Abstract

Measurements of cloud droplet spectra performed with the Fast-Forward Scattering Spectrometer Probe during the Small Cumulus Microphysics Study (1995) are analyzed. Fifty cloud samples with narrow droplet spectra are selected. They are characterized by values of liquid water content slightly below the adiabatic value. Each observed spectrum is then compared to a narrow adiabatic spectrum predicted at the same level with the current theory of condensational growth in an adiabatic cloud cell, initialized with a reference spectrum measured right above the activation level, at cloud base. Broadening is characterized for each observed spectrum by the probability density function of condensational growth expressed as the Lagrangian integral of the ratio of supersaturation to vertical velocity, along the droplet trajectories. In particular it appears that the derived density functions show high probabilities of very low and very large values of condensational growth.

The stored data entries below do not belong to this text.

Q: What does ML-r2SCAN+rVV10 give for melt-quenched amorphous Hf0.81Zr0.11Al0.08Ox (remark: a learned potential made the glass)?
A: The gravimetric density is 8.7 g cm⁻³.

Task: estimate the ML-r2SCAN+rVV10 result for amorphous Zr34Hf34Ta16La16 oxide (remark: a learned potential made the glass).
Answer: gravimetric density 7.4 g cm⁻³

Q: What does ML-r2SCAN+rVV10 give for melt-quenched amorphous Zn0.73B0.23Sn0.04O1.16 (remark: a learned potential made the glass)?
A: The gravimetric density is 4.9 g cm⁻³.

Task: estimate the ML-r2SCAN+rVV10 result for amorphous Ge39Ag18B11Te32 (remark: a learned potential made the glass).
Answer: gravimetric density 6.0 g cm⁻³

Q: What does ML-r2SCAN+rVV10 give for melt-quenched amorphous Ti0.91La0.09Ox (remark: a learned potential made the glass)?
A: The gravimetric density is 4.2 g cm⁻³.

Q: What does ML-r2SCAN+rVV10 give for amorphous Si78N15Sr7 oxide (remark: a learned potential made the glass)?
A: The gravimetric density is 2.6 g cm⁻³.

Task: estimate the ML-r2SCAN+rVV10 result for melt-quenched amorphous Ge0.59Bi0.36Si0.05O1.82 (remark: a learned potential made the glass).
Answer: gravimetric density 5.8 g cm⁻³

Q: What does ML-r2SCAN+rVV10 give for amorphous As5S83Te12 (remark: a learned potential made the glass)?
A: The gravimetric density is 2.7 g cm⁻³.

Reminder to self: ML-estimated static dielectric constant of Sr2PrNbO6 = 23.1.
Sr2Zr2CoO7 features an ML-estimated relative permittivity of 24.4.
FeTi3HfO9    ML-estimated static dielectric constant ε_s    33.8
A: ZnDy2S4 has an ML-estimated low-frequency dielectric constant of 11.
Likewise, In2Cu3As4O16 possesses an ML-estimated static dielectric constant of 8.9.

Li2ZnSiTe2Se2 in Pc | ML-r2SCAN+rVV10 | formation energy per atom -0.79 eV/atom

{"formula": "melt-quenched amorphous Si-N-C (38 at.% N and 8 at.% C, balance Si, ρ = 2.818 g/cm³)", "xc": "ML-r²SCAN+rVV10", "remark": "a learned potential made the glass", "tensile modulus [GPa]": 224}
Output of a DFT surrogate

Compound, Symmetry, Case, Method, Remark, Result
Ga4B6Se3S2N10, P1, -, ML-DFT-r2SCAN, without LO-TO splitting, highest-frequency Γ mode without LO–TO splitting 1473 cm^-1
"LaInO3–YLuO3 heterointerface, strained to BiYO3 (001)", -, -, an ML model of a dielectric-dependent hybrid + spin-orbit coupling, this method failed a lab check, conduction band lineup (YLuO3 measured from LaInO3) 1.77 eV
Ta3Sn on Ga2AsSb(001), -, -, ML-DFT-r2SCAN, -, specific interface energy γi 0.72 J/m2
indium(III) antimonide, F-43m, "Cu at the In position, in the growth that favours it most", ML-r²SCAN+rVV10 with HSE06 band edges, further charges may be stable, defect formation energy at mid-gap 1.19 eV
"β-In0.25Ga1.75O3–β-In0.5Ga1.5O3 heterointerface, strained to β-Al0.5Ga1.5O3 (001)", -, -, an ML model of a dielectric-dependent hybrid + spin-orbit coupling, this method failed a lab check, conduction band lineup (β-In0.5Ga1.5O3 measured from β-In0.25Ga1.75O3) -0.20 eV
ScNb4Se8, P63/mmc, -, ML-DFT-r2SCAN, -, plasma frequency ωp 1.54 eV
LaCoGa2, Cmcm, "migration of the Co interstitial, path: the easiest", ML-r²SCAN on a learned potential's paths, -, migration barrier 0.61 eV
Ni3Au5, Cmmm, "neutral Au vacancy, Au-rich", ML-DFT-r2SCAN, -, formation energy 0.71 eV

Ti4GaC2 (space group P63/mmc) / ML-r2SCAN, quasi-harmonic to first order / mean linear thermal expansion coefficient at room temperature from r2SCAN: 6.8 ppm/°C
niobium nitride (NbN) (space group Fm-3m) / ML-r2SCAN, quasi-harmonic to first order / mean linear thermal expansion coefficient at room temperature from r2SCAN: 7.7 ppm/°C
LaBiSbO6 (space group P-31c) / ML-r2SCAN, quasi-harmonic to first order / mean linear thermal expansion coefficient at room temperature from r2SCAN: 6.0 ppm/°C
Rh2BaSb2 (space group I4/mcm) / ML-r2SCAN, quasi-harmonic to first order / mean linear thermal expansion coefficient at room temperature from r2SCAN: 14.2 ppm/°C
ordered Zn0.75Cd0.25S (space group I-42m) / ML-r2SCAN+rVV10, quasi-harmonic to first order / mean linear thermal expansion coefficient at room temperature from r2SCAN: 6.3 ppm/°C
C9H17B9FeO2 (space group P-1) / ML-DFT (r2SCAN) / direction-averaged coefficient of linear thermal expansion (CLTE) at room temperature: 21.6 ppm/°C
SmPd2Ge (space group Pnma) / ML-r2SCAN, quasi-harmonic to first order / mean linear thermal expansion coefficient at room temperature from r2SCAN: 12.8 ppm/°C
Ni3Pt (space group Imm2) / ML-r2SCAN, quasi-harmonic to first order / mean linear thermal expansion coefficient at room temperature from r2SCAN: 11.3 ppm/°C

Estimates, from a fitted model

# ML-estimated Debye characteristic temperature [K]
Y2AsO: 356
DyNiPO: 333
Ga5GeS6: 283
Cd₀.₅Ni₀.₅O: 395
Re₂Si: 362
Cu₀.₀₂₅₅Cs₀.₀₀₄₅TaS₂: 242
Zr₂Ni₀.₉Fe₀.₁: 227
MgCo6As4: 377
According to ML-DFT (r2SCAN), Rb6Ac3La6GaSe18 in P1 has an estimated band gap of 2.24 eV.

According to ML-DFT (r2SCAN), Pd₁₆BeBi₇ in P1̄, No. 2 has an estimated band gap of 0.00 eV.

At the ML-DFT (r2SCAN) level, YRh4Ga3 in R-3m shows an estimated band gap of 0.00 eV.

At the ML-DFT (r2SCAN) level, MnGaCo5Ag4Pt in P3m1 shows an estimated band gap of 0.00 eV.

The large values are related to a high relative density of big droplets in the measured spectra, higher than predicted by the adiabatic model. The contribution of the instrument to this feature is examined with a model of probe functioning. The simulations suggest that most of those big droplets are instrumental artifacts. The remaining broadening is parameterized by a linear relationship between the mean value and the standard deviation of the density function of condensational growth. This result will be used to examine the respective contributions to spectra broadening of microscale heterogeneities of the droplet concentration, in Part II, and of the mixing processes, in Part III of this series.